Rev. Proc. 2016-37 ends the remedial amendment cycle (RAC) system and replaces it with a new approach to the remedial amendment period.

A plan can request a determination letter only if any of these apply:

  • It has never received a letter before;
  • The plan is terminating; or
  • The IRS makes a special exception. IRS anticipates making exceptions based on program capacity to work on additional applications, and the need for rulings in certain areas. The agency said it will measure need in a variety of ways including annual input from the Employee Plans (EP) community.

An IDP’s IRC Section 401(b) remedial amendment period for required amendments will be tied to a Required Amendment List (RA List) unless legislation or other guidance states otherwise. Interim amendments will no longer be required for IDPs. The RA List is the annual list of all the amendments for which an IDP must be amended to retain its qualified plan status.

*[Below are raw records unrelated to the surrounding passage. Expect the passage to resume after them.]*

First-principles data

compound; symmetry; case; theory; remark; result; measured
rock salt BaS; -; -; HSE06@PBE; -; calculated lowest direct bandgap 3.246 eV; smallest direct gap = 3.94 eV (NaCl type, single crystal, 2 K, direct gap at X point)
monoclinic ZnCdBi4O12; Pm; +1.6% biaxial strain parallel to (100); GGA-PBE; doubtful: the gap is so narrow that the bands may be crossed or inverted; calculated lowest direct bandgap 0.040 eV; -
tetragonal ScGa2AlN4; P-42m; -0.5% biaxial strain parallel to (001); GGA-PBEsol; -; "unit-cell parameter a 4.556 Å; unit-cell edge length c 4.544 Å; ρ 4.707 g cm⁻³; average nearest-neighbour interatomic distance 1.940 Å; shortest N nearest-neighbour distance 1.908 Å; longest N bond length in the first coordination shell 2.052 Å"; -
tetragonal H2O; P42nm; under uniaxial strain of +3.6% in the [001] direction; rev-vdW-DF2; -; "reciprocal of the direction-averaged inverse hole effective mass 2.370 m_e; strain energy per atom 0.414 meV atom⁻¹; axial stress under uniaxial loading (tensile positive) 0.775 GPa"; -
ε-Mn4N; -; -; r²SCAN; doubtful; E_form -0.21 eV per atom; formation enthalpy = -130.5 kJ/mol (298 K)
tetragonal TiCo2Al2; I4/mmm; -; GGA-PBE; -; net spin moment 0.51 μ_B/atom; -
Ge2Ga2Te5; P-3m1; +1.6% biaxial strain in the (0001) plane, other dimensions held; GGA-PBEsol; doubtful; electronic DOS in a window of about ±0.2 eV centered on the Fermi energy 0.364 states/eV per atom; -
tetragonal YNbO4; P-4m2; -; SCAN; doubtful; me* 0.70 m_e; -
tetragonal Fe2PBr; P4mm; in the ferromagnetic phase; LDA (VWN); -; net spin moment 1.06 μ_B/atom; -
rhombohedral In2Ga2AlN5; R3m; under uniaxial strain of +1% in the [11-20] direction; DFT-LDA; -; "strain energy per atom 0.967 meV atom⁻¹; axial stress under uniaxial loading (tensile positive) 3.137 GPa"; -
rhombohedral Ta5Al2C3; R-3m; -; GGA-PBE; -; average volume per atom 13.8 Å3/atom; -
orthorhombic WVC2; Pmm2; -0.75% biaxial strain parallel to (100); PET-MAD-S 1.6 (machine-learned potential); -; average volume per atom 9.7 Å3/atom; -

formula & space group & theory & N(E) within ~0.4 eV of E$_F$ [states/eV per atom] \\
\hline
Sr$_2$Ca$_3$LaTe$_6$ & C2/m, No. 12 & PBEsol & 0.277 \\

Computed values

## Hf₃C₂N (001) (space group Immm, no. 71), t_film = 14.6 Å
PBE results
density of states within about 0.2 eV of the Fermi level: 0.352 states/eV per atom

## TiSb₂ (space group I4/mcm, no. 140), neutral titanium interstitial, Ti-rich environment, 24 atoms per supercell
PBEsol results
formation energy: 3.0 eV

## BiInO₃ (space group Pnma, no. 62)
PBE results
volume: 14 Å³ per atom
experiment: volume = 13.99 Å³/atom (diffraction)

## Hf₅C₂N₃ (space group C2/m, no. 12)
LDA results
density of states within about 0.4 eV of the Fermi level: 0.232 states/eV per atom

## TaW₂Mo (010) (space group Cmm2, no. 35), t_film = 9.0 Å
LDA results
work function: 5.0 eV

## Y₃In₂N₅ (space group R3̄m, no. 166)
PET-OMat-S (machine-learned potential) results
volume: 14 Å³ per atom

## Sc₂Sb₂SeTe₅ (010) (space group Cm, no. 8), t_film = 8.0 Å
HSE06 results
remark: doubtful: the step to a band edge, which was taken from another method's bands, may not hold here
electron affinity: 4.4 eV

## Sb2SeTe2 (space group R3m), sheet, 2 layers
HSE06 results
calculated smallest direct gap: 0.665 eV
experiment: bulk Sb2SeTe2 (alloy, R-3m): band gap = 0.42 eV (98 K, FTIR)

IRS will publish the RA List after October 1 of each year. Generally, plan sponsors must adopt any item placed on RA List by the end of the second calendar year following the year the RA List is published. For example, plan amendments for items on the 2016 RA List generally must be adopted by December 31, 2018.

Discretionary amendments will still be required by the end of the plan year in which the plan amendment is operationally put into effect, as under Rev. Proc. 2007-44.

Rev. Proc. 2016-37 doesn’t change a plan’s operational compliance standards. Employers need to operate their plans in compliance with any change in qualification requirements from the effective date of the change, regardless of the plan’s 401(b) period for adopting amendments. To assist employers, IRS intends to provide annually an Operational Compliance List to identify changes in qualification requirements that are effective during a calendar year.

In January, in anticipation of the elimination of the five-year RAC system for individually designed plans under the IRS Employee Plans determination letter program, the IRS issued a notice of changes

Industry groups and leaders contend most large retirement plans do not use prototype plan documents, and expressed concern that prototypes would not fit in certain situations, such as for plan sponsors that have multiple plans or plans with specific provisions for certain groups following a merger or acquisition.

The Employee Plans Subcommittee (EP Subcommittee) of the Advisory Committee on Tax Exempt and Government Entities (ACT) strongly urged the IRS not to end the determination letter program, but offered a recommended alternative in case the IRS had no change of heart.